Adil Jussawala: Making Sense Of Chaos [Featured Poet]

This is a column by Vinita Agrawal.

Jussawalla was born in Mumbai in 1940 and spent most of the years between 1957 and 1970 in England where he studied to be an architect, wrote plays, read English at Oxford and taught English at a language school.  An Honorary Fellow at the International Writing Program in Iowa in 1977, Jussawalla has participated in several international conferences and festivals.

He has edited the seminal anthology New Writing in India in 1974 and has also co-edited An Anthology of Indian Prose in 1977.

Jussawalla’s highly acclaimed first book, Land’s End, was published when he was twenty-two. It was hailed by a critic as a book that captured “the artificiality and vulgarity of this age, the paradoxical nature of our emotions and desires, the unbridgeable gulf between ‘you’ and ‘I’, between dream and reality and the beauty and ugliness of love.”

The poetry of Jussawalla, began with the double faceted impulse of trying to justify the present by the history of the place. Over a period of time, however, his verses evolved in a way that stared at the present squarely in the eye in all its broken and morbid truths. He no longer wanted to shy away “the various ways of dying that are home”, and resort to a rose coloured view of life. For him, it seemed pointless to recreate a sentimental  reconstruction of the past that his country – India possessed.

In his second book, Missing Person, a ‘morally compromised, hollow and absurd world is acknowledged’, the ‘self is also implicated in the failed quest for meaning. ‘

“If one tried literally to represent the different elements of world culture of which one’s mind is made, one would write a language no one would understand. I have tried to suggest this chaos in Missing Person,” says Jussawalla.

* * * *

● **Exercise goal**:
Please mark each statement yes or no according to whether it agrees with the column on Jussawalla, and quote the deciding words for each: (a) Jussawalla taught English at a language school; (b) Land's End came out when Jussawalla was over thirty; (c) New Writing in India was edited in 1974.

* * * *

# A fitted model's guesses (not simulated directly)

When C$_{8}$H$_{7}$ClN$_{2}$ (C2/c, monoclinic) is calculated with ML-r²SCAN + SOC, the magnitude of the valence-band spin splitting is 0.00 meV.

When Ba2Ag2TeSeF2 (P4mm) is calculated with ML-r²SCAN + SOC, the magnitude of the valence-band spin splitting is 0.00 meV.

We ran ML-r²SCAN + SOC on the cesium lithium chromium oxide CsLiCrO$_{4}$ (F$\bar{4}$3m, cubic) and found that its magnitude of the valence-band spin splitting is 0.00 meV.

When BaSrMgSbAs (Cmc21) is calculated with ML-r²SCAN + SOC, the magnitude of the valence-band spin splitting is 21.91 meV.

We ran ML-r²SCAN + SOC on CaCdBe(SO$_{4}$)F$_{4}$ (Pmma, orthorhombic) and found that its magnitude of the valence-band spin splitting is 0.00 meV.

We ran ML-r²SCAN + SOC on TePd$_{3}$Se$_{4}$S$_{4}$ (P$\bar{1}$, triclinic) and found that its magnitude of the valence-band spin splitting is 0.00 meV.

We ran ML-r²SCAN + SOC on Ba$_{2}$IAtF$_{2}$ (P4mm, tetragonal) and found that its magnitude of the valence-band spin splitting is 0.04 meV.

When NaAuSe$_{4}$O$_{14}$ (P2$_{1}$/c, monoclinic) is calculated with ML-r²SCAN + SOC, the magnitude of the valence-band spin splitting is 0.00 meV.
| formula | space group | theory | remark | result |
|---|---|---|---|---|
| Sn$_2$PtNiTa$_2$ | I$\bar{4}$2d, tetragonal | ML-r²SCAN | - | thin-film piezo coefficient e31f (max.) 0.6 C m⁻² |
| CrSrP$_2$ | R$\bar{3}$m, rhombohedral | ML-r²SCAN | - | ρ 4.0 g/cm3 |
| Ir$_2$Au$_2$LaCa | Pmmm, orthorhombic | ML-r²SCAN | probably metallic, and in good metals electrons carry most of the heat | minimum lattice thermal conductivity κ$_{min}$ 0.53 W m-1 K-1 |
| VBeLiO$_4$ | I$\bar{4}$, tetragonal | ML-r2SCAN+U | - | predicted minimum direct band gap 4.1 eV |
| Nb2V3Ni | P63/mmc | ML-r²SCAN | - | average volume per atom 14 Å³ per atom |
| Sn$_4$ZnIr$_3$Sr$_2$ | P$\bar{4}$m2, tetragonal | ML-r²SCAN | - | ω$_p$,max 4.6 eV |
| Ca2Ti2Sn3 | C2/m | ML-r²SCAN | - | binding energy per atom relative to free atoms (SOC included) 3.8 eV/atom |
| PuMnBi$_2$O$_6$ | R$\bar{3}$, rhombohedral | ML-r2SCAN+U shifted to the HSE06 gap | - | direct absorption edge (α = 1 μm⁻¹) 2.2 eV |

* * * *

● **Exercise output**:
(a) Yes: "taught English at a language school"
(b) No: "was published when he was twenty-two"
(c) Yes: "He has edited the seminal anthology New Writing in India in 1974"